Reproducing Boone 2021

Overview

The details of the ParSNIP model are documented in Boone 2021. To reproduce all of the results in that paper, follow the following steps.

Installing ParSNIP

Install the ParSNIP software package following the instructions on the Installation page.

Downloading the data

From the desired working directory, run the following scripts on the command line to download the PLAsTiCC and PS1 datasets to /data/ directory.

Download PS1:

$ lcdata_download_ps1

Download PLAsTiCC (warning, this can take a long time):

$ lcdata_download_plasticc

Build a combined PLAsTiCC training set for ParSNIP:

$ parsnip_build_plasticc_combined

Training the ParSNIP model

Note: Model training is much faster if a GPU is available. By default, ParSNIP will attempt to use the GPU if there is one and fallback to CPU if not. This can be overriden by passing e.g. --device cpu to the parsnip_train script where cpu is the desired PyTorch device.

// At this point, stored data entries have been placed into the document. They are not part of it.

Relaxed point defects in Bi2S3 (Pnma)

Each is one defect in a periodic cell, named by the atoms that it adds and removes. Nearby atoms may have rearranged, and its site needn't be the most stable one. Unless it was free, the lattice is the bulk crystal's, which may come from another functional.

One interstitial Cu atom (Bi48CuS72, charge +1), relaxed in r2SCAN+rVV10:
121
Lattice="-11.3613 0 11.0762 11.3613 0 11.0762 0 11.9616 11.0762" pbc="T T T"
Bi 0.047 0.954 1.945
S 2.392 1.016 3.391
S -0.598 2.986 4.136
Bi 1.753 2.983 5.287
Bi -1.865 0.996 5.9
S 4.275 0.991 6.165
S 0.534 0.988 6.973
S 0.535 4.985 6.973
S -2.452 2.989 7.683
S 3.221 2.989 8.94
Bi -0.158 2.982 9.158
Bi -0.172 6.97 9.162
S -5.121 0.996 9.637
S 6.222 1 9.65
S -5.12 4.981 9.636
S -1.412 1.007 10.457
S -1.411 4.964 10.457
S -1.397 8.965 10.45
Bi -7.521 0.964 10.672
Bi 3.832 0.997 10.724
Bi 3.832 4.979 10.723
Bi -3.818 2.989 11.422
Bi 7.492 2.989 11.428
Bi -3.872 6.982 11.432
S 1.368 2.989 11.711
S 1.366 6.971 11.71
S 1.352 10.962 11.723
S -6.276 2.994 12.526
S 5.106 2.99 12.507
S 5.104 6.98 12.506
Bi 0.128 1.001 13.017
Bi 0.127 4.982 13.018
Bi 0.127 8.962 13.017
S -3.253 1.002 13.212
S 8.101 0.993 13.214
S -3.251 4.975 13.212
S 8.102 4.983 13.214
S -3.262 8.972 13.213
Cu -8.413 2.982 13.396
S 2.424 0.998 14.472
S -8.966 4.952 14.469
S 2.422 4.972 14.474
S 2.42 8.958 14.485
Bi -5.533 0.999 14.69
Bi 5.81 1.001 14.687
Bi -5.53 4.988 14.687
Bi 5.811 4.988 14.686
Bi -5.546 8.967 14.677
Bi 5.815 8.982 14.676
S -0.568 2.987 15.19
S -0.572 6.969 15.201
S -0.567 10.965 15.191
S -4.304 2.99 15.995
S 7.047 2.992 15.988
S -4.299 6.98 15.988
S 7.049 6.983 15.984
S -4.313 10.963 15.986
Bi 1.824 2.984 16.262
Bi -9.557 7.027 16.308
Bi 1.83 6.958 16.252
Bi 1.802 10.905 16.307
Bi -1.844 0.991 16.955
Bi -1.844 4.985 16.958
Bi 9.497 4.978 16.976
Bi -1.858 8.968 16.98
S 4.287 0.983 17.243
S -7.084 4.979 17.24
S 4.287 4.989 17.242
S -7.079 8.958 17.243
S 4.282 8.976 17.243
S 0.544 0.989 18.042
S 0.544 4.981 18.043
S 0.555 8.982 18.038
Bi -5.862 2.982 18.543
Bi 5.515 2.983 18.545
Bi 5.531 6.979 18.537
Bi -5.83 10.948 18.538
Bi -5.847 6.958 18.552
Bi 5.514 10.969 18.553
S -2.453 2.987 18.747
S -2.428 6.98 18.754
S 8.907 6.981 18.761
S -2.455 10.96 18.763
S 3.221 2.989 20.003
S -8.136 6.974 20.015
S 3.227 6.992 20
S -8.136 10.949 20.001
S 3.226 10.966 20.015
Bi -0.178 2.98 20.149
Bi -0.146 6.963 20.24
Bi -0.172 10.955 20.239
S -5.139 4.975 20.726
S -5.136 8.964 20.73
S 6.225 8.973 20.73
S -1.389 0.996 21.52
S -1.387 4.97 21.521
S -1.395 8.964 21.528
Bi 3.842 5.013 21.751
Bi -7.523 8.956 21.804
Bi 3.837 8.981 21.804
Bi -3.87 6.975 22.503
Bi -3.873 10.959 22.508
Bi 7.489 10.966 22.503
S 1.338 2.986 22.829
S 1.354 6.975 22.799
S 1.366 10.967 22.786
S 5.103 6.976 23.58
S -6.258 10.964 23.58
S 5.103 10.96 23.583
Bi 0.052 5.029 24.102
Bi 0.128 8.981 24.094
S -3.262 8.966 24.288
S 2.422 8.971 25.561
S -0.565 6.968 26.266
S -0.571 10.966 26.275
S -4.299 10.967 27.063
Bi 1.831 10.975 27.324
Bi -1.858 8.969 28.054
S 0.555 8.954 29.112
S -2.427 10.957 29.828
Bi -0.148 10.96 31.316

One interstitial Cu atom (Bi48CuS72, charge +2, atomic moments summing to 0.7 μB), loosely relaxed in r2SCAN+rVV10:
121
Lattice="-11.3613 0 11.0762 11.3613 0 11.0762 0 11.9616 11.0762" pbc="T T T"
Bi -0.007 0.927 1.965
S 2.415 1.038 3.374
S -0.613 2.988 4.141
Bi 1.713 2.983 5.326
Bi -1.889 1.002 5.913
S 4.261 0.994 6.157
S 0.521 0.985 6.969
S 0.522 4.99 6.968
S -2.464 2.99 7.694
S 3.201 2.991 8.943
Bi -0.158 2.984 9.166
Bi -0.178 6.969 9.174
S -5.125 0.996 9.639
S -5.126 4.98 9.639
S 6.221 1.002 9.654
S -1.418 1.016 10.464
S -1.42 4.96 10.464
S -1.397 8.97 10.452
Bi -7.521 0.948 10.659
Bi 3.832 1.003 10.731
Bi 3.833 4.974 10.731
Bi -3.804 2.989 11.427
Bi 7.487 2.99 11.428
Bi -3.878 6.99 11.438
S 1.368 2.989 11.714
S 1.36 6.958 11.708
S 1.34 10.962 11.749
S -6.267 2.99 12.544
S 5.112 2.99 12.52
S 5.104 6.977 12.512
Bi 0.121 1.011 13.021
Bi 0.12 4.975 13.02
Bi 0.11 8.944 13.01
S -3.246 1.002 13.217
S 8.105 0.991 13.217
S -3.248 4.975 13.215
S 8.106 4.986 13.217
S -3.259 8.972 13.218
Cu -8.429 2.987 13.4
S 2.427 1.003 14.472
S -8.939 4.935 14.463
S 2.427 4.968 14.471
S 2.405 8.936 14.487
Bi -5.514 0.994 14.698
Bi 5.809 1 14.698
Bi -5.513 4.995 14.699
Bi 5.809 4.992 14.699
Bi -5.548 8.965 14.675
Bi 5.812 8.989 14.675
S -0.571 2.989 15.205
S -0.571 6.962 15.208
S -0.579 10.963 15.179
S -4.292 2.991 16.011
S 7.042 2.993 15.999
S -4.293 6.989 16
S 7.047 6.995 15.994
S -4.314 10.955 15.996
Bi 1.84 6.934 16.248
Bi 1.831 2.987 16.263
Bi -9.585 7.095 16.334
Bi 1.771 10.839 16.327
Bi -1.841 0.972 16.94
Bi -1.839 5.01 16.94
Bi 9.474 4.977 16.99
Bi -1.877 8.969 16.984
S 4.286 0.977 17.245
S -7.097 4.981 17.233
S 4.286 4.992 17.245
S -7.085 8.945 17.243
S 4.273 8.985 17.243
S 0.563 9.007 18.019
S 0.541 1.01 18.057
S 0.544 4.971 18.055
Bi -5.89 2.983 18.541
Bi 5.529 6.989 18.536
Bi -5.832 10.937 18.537
Bi 5.511 2.982 18.556
Bi -5.857 6.948 18.555
Bi 5.5 10.98 18.555
S -2.442 2.994 18.742
S -2.412 6.995 18.762
S 8.897 6.989 18.77
S -2.463 10.955 18.77
S 3.207 2.99 20.011
S -8.137 6.967 20.023
S 3.22 7.001 20.005
S -8.141 10.942 20.005
S 3.221 10.975 20.023
Bi -0.192 2.985 20.082
Bi -0.136 6.957 20.263
Bi -0.177 10.961 20.252
S -5.139 4.976 20.731
S -5.137 8.965 20.733
S 6.222 8.975 20.731
S -1.375 0.997 21.525
S -1.37 4.981 21.53
S -1.392 8.967 21.533
Bi 3.839 5.03 21.735
Bi -7.521 8.945 21.809
Bi 3.839 8.994 21.81
Bi -3.871 6.98 22.507
Bi -3.876 10.953 22.514
Bi 7.485 10.963 22.505
S 1.347 6.977 22.833
S 1.362 10.981 22.787
S 1.341 2.987 22.911
S 5.101 6.972 23.587
S -6.258 10.971 23.586
S 5.1 10.967 23.588
Bi 0.002 5.057 24.124
Bi 0.114 9.002 24.091
S -3.258 8.968 24.296
S 2.407 9 25.569
S -0.575 6.974 26.259
S -0.572 10.978 26.285
S -4.293 10.961 27.076
Bi 1.838 11.004 27.327
Bi -1.876 8.974 28.061
S 0.562 8.932 29.098
S -2.417 10.952 29.837
Bi -0.139 10.972 31.337

One interstitial Ag atom (AgBi24S36, charge +1), relaxed in r2SCAN+rVV10:
61
Lattice="0 0 11.0762 11.3613 0 0 0 11.9616 0" pbc="T T T"
Bi 7.647 3.016 0.239
Bi 7.468 7.016 0.319
Bi 7.458 10.973 0.315
S 1.2 2.937 0.645
S 1.323 6.948 0.65
S 1.315 10.934 0.65
S 5.254 3.052 1.341
S 5.083 6.994 1.415
S 5.075 10.996 1.413
Bi 11.333 0.908 1.971
Bi 11.359 5.014 1.97
Bi 0.094 8.944 1.959
S 8.117 1.016 2.095
S 8.131 5 2.098
S 8.083 8.989 2.119
Ag 3.053 2.92 2.36
S 2.359 8.954 3.448
S 2.259 0.877 3.482
S 2.296 5.041 3.456
Bi 5.853 1.027 3.578
Bi 5.858 5.016 3.568
Bi 5.797 9.004 3.559
S 10.719 2.977 4.134
S 10.748 6.969 4.157
S 10.743 10.931 4.173
S 7.051 3.025 4.905
S 7.041 7.027 4.89
S 7.039 11.002 4.89
Bi 1.692 2.956 5.305
Bi 1.762 7.008 5.273
Bi 1.763 10.854 5.293
Bi 9.46 0.972 5.9
Bi 9.459 4.992 5.899
Bi 9.44 8.963 5.923
S 4.257 0.987 6.123
S 4.264 4.986 6.124
S 4.261 8.971 6.142
S 0.495 0.992 6.994
S 0.498 4.968 6.985
S 0.495 8.947 7.003
Bi 5.469 2.988 7.422
Bi 5.501 6.97 7.43
Bi 5.499 10.969 7.429
S 8.877 2.986 7.681
S 8.89 6.97 7.698
S 8.888 10.954 7.696
S 3.176 3.008 8.906
S 3.197 7.001 8.911
S 3.193 10.977 8.912
Bi 11.157 2.995 9.077
Bi 11.178 6.986 9.192
Bi 11.176 10.962 9.198
S 6.237 1.011 9.601
S 6.24 5.003 9.589
S 6.196 8.985 9.628
S 9.917 1.01 10.44
S 9.928 4.986 10.447
S 9.919 8.978 10.458
Bi 3.846 0.985 10.635
Bi 3.857 5.02 10.642
Bi 3.818 8.982 10.714

One interstitial Ag atom (AgBi24S36, charge +3), loosely relaxed in r2SCAN+rVV10:
61
Lattice="0 0 11.0762 11.3613 0 0 0 11.9616 0" pbc="T T T"
Bi 7.54 3.111 0.212
Bi 7.472 10.972 0.211
Bi 7.489 7.054 0.377
S 1.321 6.929 0.681
S 1.362 10.962 0.723
S 1.385 2.887 0.775
S 5.151 3.034 1.377
S 5.065 7.004 1.363
S 5.143 11.087 1.416
Bi 11.207 0.931 1.688
S 8.308 1.05 1.964
Bi 0.045 4.977 2.033
Bi 0.068 8.956 1.972
S 8.075 5.02 2.106
S 8.061 9.026 2.106
Ag 2.905 2.503 2.7
Bi 6.14 1.054 3.388
S 2.345 8.936 3.448
S 2.355 4.964 3.469
Bi 5.8 5.041 3.588
Bi 5.756 9.063 3.565
S 10.748 6.932 4.121
S 10.752 10.97 4.125
S 3.404 0.648 4.191
S 10.758 2.941 4.176
S 7.006 7.064 4.878
S 6.991 11.002 4.927
S 7.04 3.118 4.957
Bi 1.78 6.991 5.204
Bi 1.652 10.71 5.383
Bi 1.628 3.165 5.499
Bi 9.381 4.956 5.837
Bi 9.468 0.936 5.879
Bi 9.396 8.923 5.915
S 4.233 8.983 6.145
S 3.886 1.019 6.222
S 4.24 5.038 6.155
S 0.467 0.978 7.003
S 0.456 4.991 6.998
S 0.46 8.867 7.002
Bi 5.508 7.016 7.41
Bi 5.483 3.122 7.497
Bi 5.451 10.937 7.466
S 8.898 2.974 7.684
S 8.887 6.936 7.685
S 8.912 10.916 7.705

Train a PS1 model using the full dataset (1 hour):

$ parsnip_train \
    ./models/parsnip_ps1.pt \
    ./data/ps1.h5

Train a PS1 model with a held-out validation set (1 hour):

$ parsnip_train \
    ./models/parsnip_ps1_validation.pt \
    ./data/ps1.h5 \
    --split_train_test

Train a PLAsTiCC model using the full dataset (1 day):

$ parsnip_train \
    ./models/parsnip_plasticc.pt \
    ./data/plasticc_combined.h5

Train a PLAsTiCC model with a held-out validation set (1 day):

$ parsnip_train \
    ./models/parsnip_plasticc_validation.pt \
    ./data/plasticc_combined.h5 \
    --split_train_test

Generate predictions

Generate predictions for the PS1 dataset (< 1 min):

parsnip_predict ./predictions/parsnip_predictions_ps1.h5 \
    ./models/parsnip_ps1.pt \
    ./data/ps1.h5

Generate predictions for the PS1 dataset with 100-fold augmentation (3 min):

parsnip_predict ./predictions/parsnip_predictions_ps1_aug_100.h5 \
    ./models/parsnip_ps1.pt \
    ./data/ps1.h5 \
    --augments 100

Generate predictions for the PLAsTiCC combined training dataset (7 min):

parsnip_predict ./predictions/parsnip_predictions_plasticc_combined.h5 \
    ./models/parsnip_plasticc.pt \
    ./data/plasticc_combined.h5

Generate predictions for the PLAsTiCC training set with 100-fold augmentation (4 min):

parsnip_predict ./predictions/parsnip_predictions_plasticc_train_aug_100.h5 \
    ./models/parsnip_plasticc.pt \
    ./data/plasticc_train.h5 \
    --augments 100

Generate predictions for the full PLAsTiCC dataset (1 hour):

parsnip_predict ./predictions/parsnip_predictions_plasticc_test.h5 \
    ./models/parsnip_plasticc.pt \
    ./data/plasticc_test.h5

Figures and analysis

All of the figures and analysis in Boone 2021 were done with Jupyter notebooks that are available on GitHub. To rerun these notebooks, copy the notebooks folder to the working directory and run the notebooks from within that folder.